The research network that I developed during the visit, which included academics at a number of the International Olympic Committee Injury Prevention Research Centres, has already been hugely beneficial, with further collaborative work being possible further into my career.
In terms of the OIV experience, as a whole, I benefited from a very engaging research environment, being able to share ideas with and learn from the staff and PhD students based at the OSTRC. This was complimented well by the Physical Activity and Health group, who I also had regular contact with during my visit. I also benefited from being able to experience the work that was being carried out at the Norwegian Olympic Training Centre (Olympiatoppen) which has helped me to understand how athlete surveillance methods can be embedded within the context of performance sport
The visit was rounded off by watching the Oslo meet of The Diamond League (an annual series of elite track and field athletic competitions) at the iconic Bislett Stadium!
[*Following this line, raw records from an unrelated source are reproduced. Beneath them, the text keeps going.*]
Simulation summary

Within RPA@r2SCAN, MgSb2O6 [C2/m] is found to have an enthalpy of formation of -1.77 eV atom⁻¹. In experiments on MgSb2O6 (bystromite (tetragonal), P42/mnm), the formation enthalpy is -1743 kJ/mol (powder, 298.15 K, high-temperature oxide melt solution calorimetry).

TaGaOCl4 [C2] was studied in vdW-DF2, where its enthalpy of formation equals -1.84 eV atom⁻¹.

ordered AlP0.6As0.4 [R3m] was studied in PBEsol, where its enthalpy of formation equals -0.51 eV atom⁻¹.

In5AlP4Sb2 [P3m1] was studied in PET-OMat-S (machine-learned potential), where its enthalpy of formation equals -0.17 eV atom⁻¹.

LaMnCoP2 [I-4m2] was studied in HSE06, where its enthalpy of formation equals -0.62 eV atom⁻¹.

Au3In [Pm-3m] was studied in LDA, where its enthalpy of formation equals -0.12 eV atom⁻¹.

LuZr3 [P4/mmm] was studied in PET-OMat-S (machine-learned potential), where its enthalpy of formation equals 0.07 eV atom⁻¹.

Within PBEsol, Sn3PbGe8 [Cm] is found to have an enthalpy of formation of 0.09 eV atom⁻¹.

Sr4SnTe5 [I4/mmm] was studied in r2SCAN+SOC (remark: doubtful: it includes the strain energy of another functional's geometry), where its enthalpy of formation equals -1.66 eV atom⁻¹.

Within AM05, Sc2SiAl [Pmma] (remark: doubtful: it includes the strain energy of another functional's geometry) is found to have an enthalpy of formation of -0.53 eV atom⁻¹.

Within PBEsol, AgMg2GaSe4 [I-42m] is found to have an enthalpy of formation of -0.81 eV atom⁻¹.

Within PBEsol, SiC [P3m1] is found to have an enthalpy of formation of -0.27 eV atom⁻¹. Experimentally, SiC (phase not stated) has a formation enthalpy of -15 kcal/mol (298 K).

Within MS-PBEl, Ti4S3O3 [C2] (remark: doubtful: it includes the strain energy of another functional's geometry) is found to have an enthalpy of formation of -1.94 eV atom⁻¹.

CoPS [Pmn21] was studied in HSE06, where its enthalpy of formation equals -0.62 eV atom⁻¹.

KCaClBr2 [Cmcm] was studied in PBEsol, where its enthalpy of formation equals -2.16 eV atom⁻¹.

LaY2AlN [P4/mmm] was studied in r2SCAN, where its enthalpy of formation equals -1.00 eV atom⁻¹.

Within HSE06, Ta2V3Ge [R-3m] is found to have an enthalpy of formation of -0.34 eV atom⁻¹.

LiBaAs [P63/mmc] was studied in r2SCAN, where its enthalpy of formation equals -1.20 eV atom⁻¹.

Within r2SCAN+rVV10, MoGaOBr4 [C2] (remark: doubtful: it includes the strain energy of another functional's geometry) is found to have an enthalpy of formation of -1.11 eV atom⁻¹.

Mg4PtPdGe2 [P-6m2] was studied in r2SCAN+SOC, where its enthalpy of formation equals -0.52 eV atom⁻¹.

NiAgCu2 [P2/m] was studied in MS0 (remark: doubtful: it includes the strain energy of another functional's geometry), where its enthalpy of formation equals 0.19 eV atom⁻¹.

CdHg2ZnTe3S [Pm] was studied in MACE-MPA-0 (machine-learned potential), where its enthalpy of formation equals -0.32 eV atom⁻¹.

SrCaLi2Sn2 [P-3m1] was studied in LDA (remark: doubtful: it includes the strain energy of another functional's geometry), where its enthalpy of formation equals -0.58 eV atom⁻¹.

CdLaAuGa [F-43m] was studied in PET-OMat-S (machine-learned potential), where its enthalpy of formation equals -0.55 eV atom⁻¹.

Within r2SCAN+rVV10, AgSnGaF6 [P3] is found to have an enthalpy of formation of -2.36 eV atom⁻¹.

Within r2SCAN, CsCdTlCl6 [P312] is found to have an enthalpy of formation of -1.40 eV atom⁻¹.

MgZrAuAg [F-43m] was studied in HSE06 (remark: doubtful: it includes the strain energy of another functional's geometry), where its enthalpy of formation equals -0.39 eV atom⁻¹.

Within LDA, NaInSeTe [I212121] (remark: doubtful: it includes the strain energy of another functional's geometry) is found to have an enthalpy of formation of -0.63 eV atom⁻¹.

Within rVV10, ScBi3Se4Cl4 [Cm] is found to have an enthalpy of formation of -1.05 eV atom⁻¹.

Within PET-OMat-S (machine-learned potential), Sr2MgAu [R3m] is found to have an enthalpy of formation of -0.41 eV atom⁻¹.

Within MACE-MPA-0 (machine-learned potential), YCuGa5 [P4/mmm] is found to have an enthalpy of formation of -0.35 eV atom⁻¹.

Ta3CN2 [Cm] was studied in PBEsol, where its enthalpy of formation equals -1.01 eV atom⁻¹.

Simulation summary

CdHgSSe (space group P3m1) / GGA-PBE / lattice parameter a: 4.318 Å / lattice parameter c: 7.043 Å / mass per unit volume: 6.190 g/cc / avg. NN distance rNN: 2.610 Å
TiSiO4 (space group Cmmm) / MS2 (remark: doubtful: it includes the strain energy of another functional's geometry) / formation energy: -2.81 eV atom⁻¹
ordered Mo0.75W0.25S2 (space group Pmm2), +0.8% biaxial strain in the (010) plane / PBE+D3(BJ) / distance from molybdenum to the furthest atom in its first coordination sphere: 2.412 Å / perpendicular strain ε⊥ along the (010) normal: -0.262 %
Sn2Ge2SeTe3 (space group Cm), +1.5% uniaxial strain along [001] / GLLB-SC / average electron effective mass: 0.20 m₀
NaBiSe2 (space group R-3m) / r2SCAN meta-GGA (remark: without LO-TO splitting) / highest optical phonon frequency at Γ: 169 1/cm
GaAl4P4As (space group R3m), at 2 GPa / GGA-PBEsol / harmonic average of the effective mass of holes over crystal directions: 0.329 m₀
K2PbO3 (space group Cmc21) / GGA-PBE / mass per unit volume: 4.772 g/cc / avg. NN distance rNN: 2.319 Å / lattice parameter a: 10.81 Å / cell length b: 7.062 Å / lattice parameter c: 6.081 Å / K-site bond length averaged over the 6 nearest neighbours: 2.873 Å; vs experiment: a = 10.64, b = 7.09, c = 5.98 Å (on the paper's own axes)
Pb4S2SeTe (space group Cmmm), +2% uniaxial strain along [010], other dimensions held / GGA-PBEsol / calculated band-gap energy: 0.00 eV
La2LuAlO6 (space group Cm) / GGA-PBE / volume per atom: 14.8 Å^3/atom
CoPt2Ni (space group P3m1) / GGA-PBEsol / electronic density of states near the Fermi level (within about 0.2 eV): 1.173 states/eV per atom / mean Fermi velocity ⟨vF⟩: 3.171 10⁵ m/s / degree of spin polarisation around EF: -65.51 % / max. atomic spin moment ms: 1.927 μ_B
ordered PbSe0.25Te0.75 (space group R-3m), -1.5% uniaxial strain along [11-20] / rev-vdW-DF2 / volume per atom: 34.1 Å^3/atom
Li2ZnNb2O7 (space group I4/mmm) / GGA-PBE (remark: without LO-TO splitting) / highest optical phonon frequency at Γ: 785 1/cm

DFT results

## CoCu2Al4 in R-3m, neutral Cu vacancy, 28-atom cell, from the pure elements
r2SCAN results
ΔEf: 0.97 eV

## monoclinic Sc4GeCBi in P21/m, no. 11, Ge_i× defect, 28-atom cell, from the pure elements
PBEsol results
ΔEf: 0.66 eV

Compound & Symmetry & System & Method & Remark & Result & experiment \\
\hline
Cu$_3$Pt$_2$ & R-3m & +2.4% biaxial strain in the (0001) plane, other dimensions held & DFT (PBEsol) & - & D(E) averaged from about 0.2 eV below to about 0.2 eV above E$_F$ 0.404 states/eV per atom; total energy per atom referenced to zero strain 22.31 meV per atom; direction-averaged in-plane stress σ$_{ip}$ (positive for tension) 10.56 GPa & - \\
molybdenum mononitride & P6$_3$/mmc & -1.2% biaxial strain in the (10-10) plane & rMS-RPBEl & - & atomic volume 9.9 Å^3/atom & unstrained MoN (P63mc): volume 10.01 Å³/atom (diffraction) \\
Al$_2$GaPSb$_2$ & P3m1 & +2.4% biaxial strain in the (0001) plane & r2SCAN meta-GGA & - & a 4.311 Å; cell parameter along the c axis 10.20 Å; ρ 4.029 g/cc; average nearest-neighbour interatomic distance 2.543 Å; minimum distance from Al to its nearest neighbors 2.361 Å; longest Al bond length in the first coordination shell 2.668 Å & - \\
Pb$_7$S$_2$Se$_2$Te$_3$ & R-3m & - & r2SCAN meta-GGA & - & calculated band gap 0.80 eV & - \\
WNb$_5$ & Cmmm & - & r²SCAN-L & - & atomic volume 17.7 Å^3/atom & - \\
GaCo$_2$Zn & Fm-3m & - & N12 & without LO-TO splitting & highest optical phonon frequency at Γ 258 cm-1 & - \\
TiZrTe$_6$ & Pm & - & r²SCAN+D3(BJ) & - & average nearest-neighbor distance around Zr (CN = 8) 3.005 Å; average nearest-neighbor distance around Ti (CN = 8) 2.921 Å & - \\
Al$_2$La$_2$O$_2$Se$_3$S & Pmc2$_1$ & - & r2SCAN meta-GGA & - & electron effective mass 0.79 mₑ & - \\
Zn$_5$MgS$_3$Se$_3$ & P3m1 & -1.2% biaxial strain in the (0001) plane & DD-RSH-CAM & - & calculated direct gap E$_g$,dir 3.417 eV & - \\
Al$_2$In$_3$N$_4$Sb & R3m & - & vdW-DF2 & - & atomic volume 18.3 Å^3/atom & - \\
Hg$_3$MgS$_4$ & I-42m & - & r2SCAN meta-GGA & - & lowest q = 0 optical phonon frequency ν$_{opt}$ (minus sign if imaginary) 25.55 cm-1 & - \\
Zn$_3$MgO$_4$ & P-43m & at 8 GPa & PET-MAD-S 1.6+D3(BJ) (machine-learned potential) & - & lattice thermal conductivity at 300 K, averaged over x, y and z 33.40 W/m-K; direction-averaged lattice contribution to the thermal conductivity at 300 K with every element isotopically pure 37.11 W/m-K & - \\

Within r²SCAN, LuNi2Si2 in I4/mmm, No. 139 (-1% uniaxial strain along [100]) is found to have a wavenumber of the lowest-lying optical phonon at the Brillouin zone centre (negative if imaginary) of 139.7 cm⁻¹.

Within SCAN, Co2 Fe3 Ni1 (P4/mmm, no. 123) (+5.4% shear strain between [100] and [001]) is found to have a net magnetic moment μ of 2.2 μB/atom.
Within PW91, F6 V1 Zr1 (I4/mmm, no. 139) is found to have a net magnetic moment μ of 0.0 μB/atom.
Within DFT (r2SCAN), nickel phosphorus trisulfide (C2/m, no. 12) (+1% biaxial strain in the (001) plane) is found to have a net magnetic moment μ of 0.0 μB/atom.
Within rSCAN, Co1 Rh1 (R3̄m, no. 166) (at 1.5 GPa) is found to have a net magnetic moment μ of 1.4 μB/atom.
Within DFT (PBE), Be15 Mn8 V6 (Fm3̄m, no. 225) is found to have a net magnetic moment μ of 0.0 μB/atom.
Fe1 S1 Se1 Zn1 (Cm, no. 8) (+2.4% biaxial strain in the (001) plane) was studied in DFT (PBE), where its net magnetic moment μ equals 0.0 μB/atom.
An atomically thin sheet of Cd1 Cl4 Mn1 (+2.4% biaxial strain in its plane) was studied in PBEsol+U, where its net magnetic moment μ equals 0.8 μB/atom.
Within DFT (r2SCAN), Fe2CoPd (P4/mmm) (-4.5% biaxial strain in the (001) plane) is found to have a net magnetic moment μ of 2.0 μB/atom.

I would highly recommend the OIV Scheme to other students. The primary reason for this is to experience a different research culture to your ‘home institution’. During a PhD, you can become a little too familiar with your own research environment. Therefore, an OIV allows you to experience how a different research group operates, spend time with leading academics, and challenge your own academic predispositions. This opportunity also allows you to develop a substantial research network in a different country.